PGP & GPG: Email for the Practical Paranoid
Michael W. Lucas
No Starch Press
ISBN: 9 781593 270711
Michael Lucas certainly knows his stuff when it comes to encrypting email and he imparts his wisdom with a light, uncomplicated style that makes this book an easy and enjoyable read. As an introductory text on the subject, it's difficult to imagine a better single-source of information for anyone considering encrypting their private information before sending it across the public network.
Lucas takes his readers through the installation and configuration of his two chosen encryption programs (PGP & GPG) and provides useful insights and excellent practical advice throughout.
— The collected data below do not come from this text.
At the r²SCAN + spin-orbit coupling level, electrons in the conduction band of 3R-tungsten disulphide (remark: The undoped crystal's own electrons and holes change the coefficient by 10 μV/K or more up to 10¹⁸ per cm³ at 900 K, and the second set's often at heavier doping and lower temperature too. Those values hang on the gap, and on giving electrons and holes the same relaxation time. r2SCAN usually makes a gap too narrow. HSE06 gives these bands a gap of 1.45 eV) shows a largest ratio of power factor to scattering time at 300 K with a thermopower of at least 100 μV/K in magnitude of 12 ×10¹⁰ W/(m K² s).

[SevenNet-l3i5 (machine-learned potential)] Ti3ZnAlIn (I4/mmm): Hill-averaged shear modulus GH = 34.43 GPa, modulus of elasticity (Hill average) = 93.93 GPa, highest zone-center phonon frequency of the computed cell = 256.6 cm⁻¹, energy relative to the composition-weighted average of Ti3ZnAl2 and Ti3ZnIn2 in their P4/mmm forms = 7.614 meV/atom, ν (Hill average) = 0.364, polycrystalline P-wave velocity = 5.305 km/s
[LDA] GaTi3 (P63/mmc), lattice parameters set to Ti3Sn values: average DOS within approximately ±0.2 eV of the Fermi level = 0.999 states/eV per atom
[vdW-DF2] Br2ClCs3 (Immm): mean atomic volume = 48.4 Å³/atom
[PET-OMAD-S (machine-learned potential)] Al4Ir5Nb (P4/mmm): Hill-averaged shear modulus GH = 116.0 GPa, modulus of elasticity (Hill average) = 298.8 GPa, elastic stiffness coefficient c11 = 395.6 GPa, elastic stiffness coefficient c12 = 134.2 GPa, elastic stiffness coefficient c13 = 180.2 GPa, elastic stiffness coefficient c33 = 326.8 GPa
[r2SCAN] Nb2MoZn (P4/mmm): average DOS within approximately ±0.2 eV of the Fermi level = 0.460 states/eV per atom
[PBEsol] V2Co3 (I4/mmm): net magnetization = 0.36 Bohr magnetons per atom
[HSE06] Cd3Mg (I4/mmm), lattice parameters set to MgAg3 values: average DOS within approximately ±0.2 eV of the Fermi level = 0.254 states/eV per atom, average Fermi velocity = 13.35 10⁵ m/s
[SevenNet-l3i5+D3(BJ) (machine-learned potential)] CaS4Sb2 (R-3m): lowest ω_opt(Γ) (< 0 if imaginary) = 34.78 cm⁻¹
[r²SCAN+D3(BJ)] HfSnPtSe6 (R3): CBM effective mass = 1.22 mₑ
[r²SCAN+SOC] AgCuLa (P4/nmm): E_form = -0.13 eV/atom
[rSCAN] LaYS2 (R3m): mean atomic volume = 23.6 Å³/atom
[HSE06] zinc-blende mercuric selenide: mean atomic volume = 29.6 Å³/atom [measured: volume = 28.07 Å³/atom (diffraction)]
[LDA] Sr2AuGa3 (P-6m2): average DOS within approximately ±0.2 eV of the Fermi level = 0.572 states/eV per atom
[HSE06] Pt6Si4Ti (P-6m2): lowest ω_opt(Γ) (< 0 if imaginary) = 44.79 cm⁻¹
[r2SCAN] Mg2CdSe2Te (Cmc21), -2% uniaxial strain along [100]: unit-cell parameter a = 12.87 Å, unit cell dimension b = 7.598 Å, unit-cell parameter c = 7.123 Å, theoretical density = 4.257 g cm⁻³, mean NN distance = 2.622 Å, minimum first-shell distance around Mg = 2.572 Å
[r2SCAN] Ir2PtNiAl2 (P4mm), on the lattice of Co2PtNiAl2: average DOS within approximately ±0.2 eV of the Fermi level = 0.602 states/eV per atom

Computed values

antiperovskite Mn3CuN in Pm-3m, double counting: fixed, bands: r2scan, kelvin: 600
functional: r2SCAN+DMFT at 600 K with a fixed double counting, paramagnetic, with an assumed rate for phonons
DMFT resistivity at 600 K: 222 μΩ·cm
thermopower S (DMFT, PM phase, 600 K): -1 μV/K

Fe2TaSi in Fm-3m, double counting: fixed, bands: r2scan, kelvin: 600
functional: r2SCAN+DMFT at 600 K with a fixed double counting, paramagnetic, with an assumed rate for phonons
DMFT resistivity at 600 K: 257 μΩ·cm

B2 FeCo in Pm3̄m, double counting: fixed, bands: r2scan, kelvin: 600
functional: r2SCAN+DMFT at 600 K with a fixed double counting, paramagnetic, with an assumed rate for phonons
DMFT resistivity at 600 K: 83 μΩ·cm
thermoelectric power calculated within DMFT at 600 K: -4 μV/K

Mn₂Fe₂AsS in Cmcm, double counting: fixed, bands: r2scan, kelvin: 600
functional: r2SCAN+DMFT at 600 K with a fixed double counting, paramagnetic, with an assumed rate for phonons
DMFT resistivity at 600 K: 247 μΩ·cm
thermopower S (DMFT, PM phase, 600 K): -14 μV/K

DFT results

At the PBE level, orthorhombic MnCoPd$_2$ (space group Pmmm) (-1.2% biaxial strain parallel to (100)) shows a computed E$_g$ of 0.00 eV. At the LAK level, orthorhombic V$_2$Nb$_3$CN$_4$ (space group Immm) shows a computed E$_g$ of 0.00 eV. Experiment gives ZnO (P63mc) a band gap of 3.2 eV (wurtzite). At the GW (G0W0@PBE) level, zincite (zinc oxide) shows a computed E$_g$ of 2.16 eV. At the AM05 level, GeBi2SeTe3 (space group Imm2) (at 3 GPa) shows a computed E$_g$ of 0.00 eV. In the lab, unstrained Si (diamond, Fd-3m) shows a band gap of 1.11 eV (298 K). At the SCC-DFTB (tight binding) level, R8 silicon (uniaxial strain ∥ [0001]: +1%) shows a computed E$_g$ of 0.59 eV. At the r2SCAN level, a nanosheet of BiSbTe$_3$ shows a computed E$_g$ of 0.99 eV. According to HSE06@PBE, tetragonal LaYAl$_2$O$_6$ (space group I$\bar{4}$2m) has a computed E$_g$ of 5.46 eV. According to rev-vdW-DF2, SnPbSeTe (space group P4/mmm) (+1.5% uniaxial strain along [001]) has a computed E$_g$ of 0.00 eV. According to GLLB-SC, cubic ordered Sn$_{0.5}$Ge$_{2.5}$N$_4$ (space group F$\bar{4}$3m) (uniaxial strain ∥ [001]: +0.8%) has a computed E$_g$ of 2.29 eV. According to PBE0@PBE, Al2ZrO5 (space group Cmcm) (+3.38% shear strain between [100] and [001]) has a computed E$_g$ of 7.51 eV. Measurements on NiO (rock salt, Fm-3m) find a band gap of 3.7 eV. According to HSE06, NiO (space group P42/mmc) has a computed E$_g$ of 2.30 eV. According to PBE0, rhombohedral LaScB$_2$O$_6$ (space group R$\bar{3}$) (uniaxial strain ∥ [11$\bar{2}$0]: +0.75%) has a computed E$_g$ of 7.45 eV. At the HSE06@PBE level, monoclinic ordered Ge$_{0.25}$Si$_{0.75}$O$_2$ (space group C2) shows a computed E$_g$ of 6.55 eV. According to HSE06@PBE, a sheet of PbTe has a computed E$_g$ of 1.52 eV. According to HSE06@PBE, Hf3ZrO8 (space group P-1) (P-1 order with 46% unlike pairs) has a computed E$_g$ of 5.77 eV. According to HSE06, trigonal Al$_4$TeSe$_2$S (space group P3m1) (+0.75% shear, axes [1$\bar{1}$00] and [11$\bar{2}$0]) has a computed E$_g$ of 1.14 eV.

{"formula": "Na2NiSnO4", "sg": "P2/m", "case": "neutral Na vacancy (site 2 of 2), 32-atom cell", "xc": "r2SCAN", "mean outward shift of the defect site's first shell of neighbours [Å]": 0.096, "largest shift of a host atom [Å]": 0.127}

There's also a brief (but fascinating) introduction to the origins of PGP as well as absorbing discussions on key management and the principles that underpin the web of trust concept. But (and this is quite a big but), there are problems with this book that make it questionable as to whether the cover price represents value-for-money.
Firstly, this really is an introductory text and, unless the reader is a complete computer novice, much of this book is pointless: most users will already know how to install a program using the default installation settings (or know enough to be able to follow the installation wizard) and therefore, the significant portion of the book that describes these processes seems somewhat redundant. That's not to say that there is no useful information in the descriptions (for instance, using hashes or checksums to confirm the integrity of the download), only that too much time is spent describing processes that will be patently obvious to virtually everyone that reads this book.
Then, there's the layout: Lucas glibly skips from discussing one program to another in alternate chapters and this has a calamitous impact on the text's rhythm. In fairness, Lucas does warn his readers that they can skip the chapters that are not germane to their circumstances, but that's not entirely helpful to reader with either a general interest in the topic or is concerned with multiple operating platforms or single encryption programs. Perhaps a better approach would have been to separate the contents into three sections allowing readers to have an overview of the subject followed by comprehensive (and uninterrupted) discussions about each encryption program.
Finally, Lucas provides no information here that is not freely available on the Internet: for instance, try searching online using the simple text string, "installation guide PGP". That there are alternative sources of information is not a problem per se, nor is the fact that many comparable guides are available free-of-charge; however, it does make the near twenty quid cover price extravagant!
If you're too lazy to find your own sources and have some money to burn, this is a great introduction to encryption.